7. If you find yourself near Belgrave Square in London, pause for a moment to admire the two handsome dogs lounging at the feet of Sir Robert Grosvenor, a nod to the Talbot Hounds which take a prominent place on the family coat of arms. Along with Greyhounds, they are the only breed of hound used in English heraldry. More Talbot Hounds can be found in Trevelyan Square, Leeds, where four of them, holding fountain spigots in their mouths, support a large stone bowl.
8. While taking a stroll in the grounds of Antrim Castle in 1607, the new bride of Sir Hugh Clotworthy was attacked by a wolf. A mysterious Wolfhound came to Lady Marian’s rescue and killed the wolf, but vanished again after she had tended his wounds. One dark and stormy evening some years later, the Wolfhound reappeared; standing on the battlements, his howling raised the alarm that the castle was under attack. With the enemy defeated, as dawn lit the sky, the Wolfhound was transformed into stone, although some say that the hound died helping defend the castle, and Sir Hugh had a statue made in his honour. Superstition says that should the statue ever be moved from the castle grounds, disaster will follow, so although the castle no longer stands, the Wolfhound continues to keep his watch in the castle gardens.
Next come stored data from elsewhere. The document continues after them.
{"formula": "CdSe1−xTex (x = 0.75)/Hg0.125Zn0.375Cd0.5Te heterojunction, (001) orientation, at the in-plane lattice constant of GaSb", "xc": "ML-HSE06 with spin–orbit coupling", "remark": "this method failed a lab check", "conduction-band edge of Hg0.125Zn0.375Cd0.5Te above that of CdSe0.25Te0.75 [eV]": 0.32}
{"formula": "CdSnNP", "sg": "I212121, #24", "xc": "ML-r2SCAN and r2SCAN+rVV10", "static εr": 15.0}
{"formula": "amorphous calcium gallium oxide (Ca0.62Ga0.38O1.19)", "xc": "ML-r²SCAN", "remark": "a learned potential made the glass", "DC dielectric constant": 12.6}
{"formula": "GeSe monolayer/Sn (101)", "xc": "ML-r2SCAN+rVV10 with HSE06 band edges", "remark": "this method failed a lab check", "Schottky barrier to the conduction band [eV]": 0.93}
{"formula": "Ta3S2", "sg": "R32", "case": "(10-14) surface", "xc": "ML-RPBE", "workfunction [eV]": 3.72}
{"formula": "Cs2SrGeCl6", "sg": "Fm-3m, #225", "xc": "ML-r2SCAN+rVV10", "valence-band hole effective mass [m_e]": 1.24}
{"formula": "FePt3 on 4H-SiC(0001)", "xc": "ML-r2SCAN with HSE06 band edges", "remark": "this method failed a lab check", "Schottky barrier to the conduction band [eV]": 1.93}
{"formula": "AlGaAs2 (001) with a Hf5Ga3 overlayer", "xc": "ML-r²SCAN", "energy per unit interface area [J/m²]": 0.18}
Values estimated by a neural network for materials that may not exist (not first-principles results).

Within ML-r2SCAN+rVV10, a Pd(001) coating on BeO(11−20) (wurtzite structure) (remark: this method failed a lab check) is found to have a work of separation of 0.91 J/m². O vacancy diffusion in magnesium orthotitanate (Mg$_2$TiO$_4$) in P2/c (ion charge: -2, path: the easiest) was studied in ML-HSE06 on a learned potential's paths, where its migration barrier equals 0.84 eV. Within ML-r²SCAN, Ca$_3$Pt$_2$Si$_4$ in C2/m is found to have a shear modulus of 44.3 GPa. Within ML-PBEsol, SSeTa$_5$ in I4mm is found to have a phonon-limited resistivity at 300 K of 32.4 μΩ cm. Within ML-r2SCAN+U, As$_3$CaCo$_3$O$_{14}$P in P2$_1$/c is found to have a predicted band gap of 3.13 eV. FeH$_2$LaRh in Pnnm was studied in ML-r²SCAN, where its predicted band gap equals 0.00 eV. AuGa$_2$O$_4$Pt$_3$Se$_2$ in P4$_2$/nnm was studied in ML-r2SCAN+rVV10, where its plasma frequency equals 3.18 eV. Fm-3m K2S(110) on P-4m2 AlInP2(112) [zincblende (110)] was studied in ML-r2SCAN+rVV10 with HSE06 band edges, where its valence offset (film less substrate) equals -1.40 eV. Within ML-r²SCAN, melt-quenched amorphous Te$_{0.07}$Se$_{0.93}$ (remark: a learned potential made the glass) is found to have a static dielectric constant of 9.7. AgCrF$_6$Mg in P-31c was studied in ML-HSE06, on the structure from r2SCAN+U, where its electronic permittivity equals 2.26. Within ML-HSE06, B$_4$Mn$_2$W in Imm2 is found to have a predicted band gap of 0.00 eV. NbP(103)/Cu2ZnGeS4(001) was studied in ML-r2SCAN+rVV10 with HSE06 band edges (remark: this method failed a lab check), where its electron barrier equals 0.94 eV. The As_Ni–Ni_As double antisite in As$_2$NbNi$_2$ in I4/mmm (charge: 0) was studied in ML-r²SCAN, where its energy to exchange two nearby atoms equals 2.64 eV. Within an ML model of a dielectric-dependent hybrid + SOC, the SrHfO$_3$/Ba$_{0.5}$Pb$_{0.5}$TiO$_3$ interface (substrate: LaGaO$_3$(001)) (remark: this method failed a lab check) is found to have an electron barrier from the first layer into the second of -2.44 eV. a Cu$_8$YZn$_4$(105) slab in I4/mmm was studied in ML-r²SCAN, where its work function equals 4.10 eV. an ordered Hg$_{0.4}$Zn$_{0.6}$S(111) slab in C2 was studied in an ML model of the study of adsorption in HSE06+D4 (starting from r2SCAN+rVV10's structures), where its adsorption energy of CO by HSE06+D4 equals -0.42 eV.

9. Over 60 statues dedicated to Scottish poet Robert Burns exist worldwide, 15 of them in Scotland, but, scandalously, not all of them feature his favourite dog Luath, from whom he was said to be inseparable. When the collie tripped up Jean Armour, Burns’ future wife, at a wedding, it gave the poet the courage to speak to the woman who was to become the other love of his life. Happily, the ‘gash and faithfu’ tyke’ can be admired sitting at the feet of the poet in Dumfries town centre.
10. Edinburgh and its environs do seem particularly blessed with sculptures of famous canines: keeping novelist Sir Walter Scott company on the world’s second largest monument to a writer is his beloved Deerhound, Maida. Also featuring on the monument is a Dandie Dinmont Terrier — the breed named after a fictional character in one of Scott’s novels.